My body… giving me paint, blood every moon, is the closest I have come to full integrity, full embodied knowledge and responsibility, that make up my arts own body materiality.

I’m reminded of the sculptural art monster eva hesse.

in one moment, eva hesse said “life doesn’t last, art doesn’t last, it doesn’t matter.”

I like the phrase doesn’t last. making art, that folds back into the earth.

all we are is earth playing with itself shifting shape. doesn’t last. i think were all on some long rhythm together.

The first time I heard that quote from hesse it read apathetic to life. The counterargument, a quote from sol lewitt defends that hesse did care for her work to last. 

Regardless, i’m not as concerned with what she meant.
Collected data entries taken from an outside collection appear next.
Simulation summary

a single gas-phase pair of neutral Mo and Cs atoms (lowest electronic state found) was studied in scalar-relativistic r2SCAN, where its HOMO energy at 0.8 Å equals -3.87 eV, its HOMO energy at 0.9 Å equals -4.15 eV, its HOMO energy at 1 Å equals -4.28 eV, its HOMO energy at 1.1 Å equals -4.56 eV, its HOMO energy at 1.2 Å equals -4.35 eV and its HOMO energy at 1.3 Å equals -4.54 eV.
Within scalar-relativistic r2SCAN, an isolated pair of neutral Mo and Tl atoms (lowest electronic state found) is found to have a HOMO energy at 2.6 Å of -3.40 eV.
a single gas-phase pair of neutral Mg and Zr atoms (lowest electronic state found) was studied in scalar-relativistic r2SCAN, where its HOMO energy at 1.8 Å equals -3.14 eV, its HOMO energy at 2 Å equals -3.25 eV, its HOMO energy at 2.2 Å equals -3.35 eV, its HOMO energy at 2.4 Å equals -3.55 eV and its HOMO energy at 2.6 Å equals -3.57 eV.
Within scalar-relativistic r2SCAN, an isolated pair of neutral S and Ge atoms (lowest electronic state found) is found to have a HOMO energy at 1.8 Å of -6.92 eV.
Within scalar-relativistic r2SCAN, a single gas-phase pair of neutral Si and Ge atoms (lowest electronic state found) is found to have a HOMO energy at 1.1 Å of -7.57 eV, a HOMO energy at 1.2 Å of -7.25 eV, a HOMO energy at 1.3 Å of -6.94 eV, a HOMO energy at 1.4 Å of -6.64 eV, a HOMO energy at 1.5 Å of -6.38 eV and a HOMO energy at 1.6 Å of -6.15 eV.
a single gas-phase pair of neutral Zn and Ir atoms (lowest electronic state found) was studied in scalar-relativistic r2SCAN, where its HOMO energy at 0.8 Å equals -5.23 eV, its HOMO energy at 0.9 Å equals -5.12 eV, its HOMO energy at 1 Å equals -4.99 eV, its HOMO energy at 1.1 Å equals -4.86 eV, its HOMO energy at 1.2 Å equals -4.77 eV and its HOMO energy at 1.3 Å equals -4.72 eV.
Within scalar-relativistic r2SCAN, an isolated system of two neutral cesium atoms (lowest electronic state found) is found to have a HOMO energy at 1.4 Å of -2.50 eV, a HOMO energy at 1.5 Å of -2.84 eV, a HOMO energy at 1.6 Å of -2.86 eV, a HOMO energy at 1.8 Å of -3.01 eV, a HOMO energy at 2 Å of -2.72 eV and a HOMO energy at 2.2 Å of -2.56 eV.
a single gas-phase pair of neutral He and S atoms (lowest electronic state found) was studied in scalar-relativistic r2SCAN, where its HOMO energy at 2 Å equals -6.26 eV, its HOMO energy at 2.2 Å equals -6.30 eV, its HOMO energy at 2.4 Å equals -6.33 eV, its HOMO energy at 2.6 Å equals -6.35 eV and its HOMO energy at 2.8 Å equals -6.36 eV.
Within scalar-relativistic r2SCAN, an isolated system of two neutral chlorine atoms (lowest electronic state found) is found to have a HOMO energy at 1.6 Å of -6.42 eV, a HOMO energy at 1.8 Å of -7.10 eV and a HOMO energy at 2 Å of -7.62 eV.
an isolated pair of neutral K and Ga atoms (lowest electronic state found) was studied in scalar-relativistic r2SCAN, where its HOMO energy at 0.5 Å equals -3.53 eV, its HOMO energy at 0.6 Å equals -3.60 eV, its HOMO energy at 0.7 Å equals -3.39 eV, its HOMO energy at 0.8 Å equals -3.37 eV, its HOMO energy at 0.9 Å equals -3.37 eV and its HOMO energy at 1 Å equals -3.36 eV.
Within scalar-relativistic r2SCAN, an isolated pair of neutral N and Tc atoms (lowest electronic state found) is found to have a HOMO energy at 0.45 Å of -4.36 eV, a HOMO energy at 0.5 Å of -4.17 eV, a HOMO energy at 0.6 Å of -3.76 eV, a HOMO energy at 0.7 Å of -3.14 eV, a HOMO energy at 0.8 Å of -2.38 eV and a HOMO energy at 0.9 Å of -2.12 eV.
Within scalar-relativistic r2SCAN, a single gas-phase pair of neutral Ge and Kr atoms (lowest electronic state found) is found to have a HOMO energy at 2 Å of -3.90 eV, a HOMO energy at 2.2 Å of -4.04 eV, a HOMO energy at 2.4 Å of -4.16 eV, a HOMO energy at 2.6 Å of -4.28 eV and a HOMO energy at 2.8 Å of -4.38 eV.
an isolated pair of neutral Mg and Ca atoms (lowest electronic state found) was studied in scalar-relativistic r2SCAN, where its HOMO energy at 0.125 Å equals -3.39 eV, its HOMO energy at 0.15 Å equals -3.30 eV, its HOMO energy at 0.2 Å equals -2.15 eV, its HOMO energy at 0.25 Å equals -4.65 eV, its HOMO energy at 0.3 Å equals -5.80 eV and its HOMO energy at 0.35 Å equals -5.94 eV.
a single gas-phase pair of neutral He and W atoms (lowest electronic state found) was studied in scalar-relativistic r2SCAN, where its HOMO energy at 0.1 Å equals -5.08 eV, its HOMO energy at 0.125 Å equals -5.15 eV, its HOMO energy at 0.15 Å equals -5.13 eV, its HOMO energy at 0.2 Å equals -5.12 eV, its HOMO energy at 0.25 Å equals -5.16 eV and its HOMO energy at 0.3 Å equals -5.21 eV.
Within scalar-relativistic r2SCAN, an isolated pair of neutral Li and Ge atoms (lowest electronic state found) is found to have a HOMO energy at 0.7 Å of -5.39 eV, a HOMO energy at 0.8 Å of -5.20 eV, a HOMO energy at 0.9 Å of -5.00 eV, a HOMO energy at 1 Å of -4.81 eV, a HOMO energy at 1.1 Å of -4.60 eV and a HOMO energy at 1.2 Å of -4.41 eV.
Within scalar-relativistic r2SCAN, a single gas-phase pair of neutral Mg and Sb atoms (lowest electronic state found) (remark: the basis may hold a barely bound electron too tightly) is found to have a HOMO energy at 0.4 Å of 0.12 eV.
a single gas-phase pair of neutral C and As atoms (lowest electronic state found) was studied in scalar-relativistic r2SCAN, where its HOMO energy at 0.9 Å equals -3.80 eV, its HOMO energy at 1 Å equals -5.23 eV, its HOMO energy at 1.1 Å equals -6.31 eV, its HOMO energy at 1.2 Å equals -7.00 eV, its HOMO energy at 1.3 Å equals -7.46 eV and its HOMO energy at 1.4 Å equals -7.77 eV.
Within scalar-relativistic r2SCAN, an isolated pair of neutral Ti and Rb atoms (lowest electronic state found) is found to have a HOMO energy at 1.2 Å of -3.54 eV, a HOMO energy at 1.3 Å of -3.51 eV, a HOMO energy at 1.4 Å of -3.31 eV, a HOMO energy at 1.5 Å of -3.19 eV, a HOMO energy at 1.6 Å of -3.07 eV and a HOMO energy at 1.8 Å of -2.94 eV.
Within scalar-relativistic r2SCAN, a single gas-phase pair of neutral Li and As atoms (lowest electronic state found) is found to have a HOMO energy at 0.8 Å of -6.64 eV, a HOMO energy at 0.9 Å of -6.40 eV, a HOMO energy at 1 Å of -6.16 eV, a HOMO energy at 1.1 Å of -5.92 eV, a HOMO energy at 1.2 Å of -5.69 eV and a HOMO energy at 1.3 Å of -5.49 eV.
a single gas-phase pair of neutral Si and Ir atoms (lowest electronic state found) was studied in scalar-relativistic r2SCAN, where its HOMO energy at 0.25 Å equals -3.43 eV, its HOMO energy at 0.3 Å equals -4.17 eV, its HOMO energy at 0.35 Å equals -4.38 eV, its HOMO energy at 0.4 Å equals -4.21 eV, its HOMO energy at 0.45 Å equals -4.38 eV and its HOMO energy at 0.5 Å equals -4.78 eV.
a single gas-phase pair of neutral Ar and Hg atoms (lowest electronic state found) was studied in scalar-relativistic r2SCAN, where its HOMO energy at 2.2 Å equals -5.55 eV, its HOMO energy at 2.4 Å equals -5.99 eV, its HOMO energy at 2.6 Å equals -6.32 eV, its HOMO energy at 2.8 Å equals -6.56 eV, its HOMO energy at 3 Å equals -6.72 eV and its HOMO energy at 3.25 Å equals -6.85 eV.
Within scalar-relativistic r2SCAN, an isolated pair of neutral Cl and Ni atoms (lowest electronic state found) is found to have a HOMO energy at 0.2 Å of -4.13 eV, a HOMO energy at 0.25 Å of -4.03 eV, a HOMO energy at 0.3 Å of -3.72 eV, a HOMO energy at 0.35 Å of -2.42 eV, a HOMO energy at 0.4 Å of -2.20 eV and a HOMO energy at 0.45 Å of -2.05 eV.
Within scalar-relativistic r2SCAN, a single gas-phase pair of neutral Se and Hg atoms (lowest electronic state found) is found to have a HOMO energy at 0.8 Å of -3.29 eV, a HOMO energy at 0.9 Å of -5.43 eV, a HOMO energy at 1 Å of -7.05 eV, a HOMO energy at 1.1 Å of -6.73 eV, a HOMO energy at 1.2 Å of -6.49 eV and a HOMO energy at 1.3 Å of -6.31 eV.
Within scalar-relativistic r2SCAN, a single gas-phase pair of neutral V and Pb atoms (lowest electronic state found) is found to have a HOMO energy at 1.3 Å of -4.67 eV, a HOMO energy at 1.4 Å of -4.54 eV, a HOMO energy at 1.5 Å of -4.35 eV, a HOMO energy at 1.6 Å of -4.04 eV, a HOMO energy at 1.8 Å of -4.51 eV and a HOMO energy at 2 Å of -4.29 eV.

I’m reading it doesn’t matter. and matter seems to be coming alive, emerging and growing from its nounness to verbness and being both at once. matter-ing. i want to think of art as matter, and hold matter in aliveness in flux.

I want to let the sun in on this, i like making art that molds. that microbes eat, and that the water won’t feel polluted in.  

I won’t lie, it sometimes hurts when my art grows old and begins to decay. what is that, the moving away from how i knew them? did i ever know them? weren’t they always changing all along anyway?

I want to move closer to decay, to ephemerality, to “deepen connection with the earth body” as che che luna says. This is a central inquiry of ritual permutations.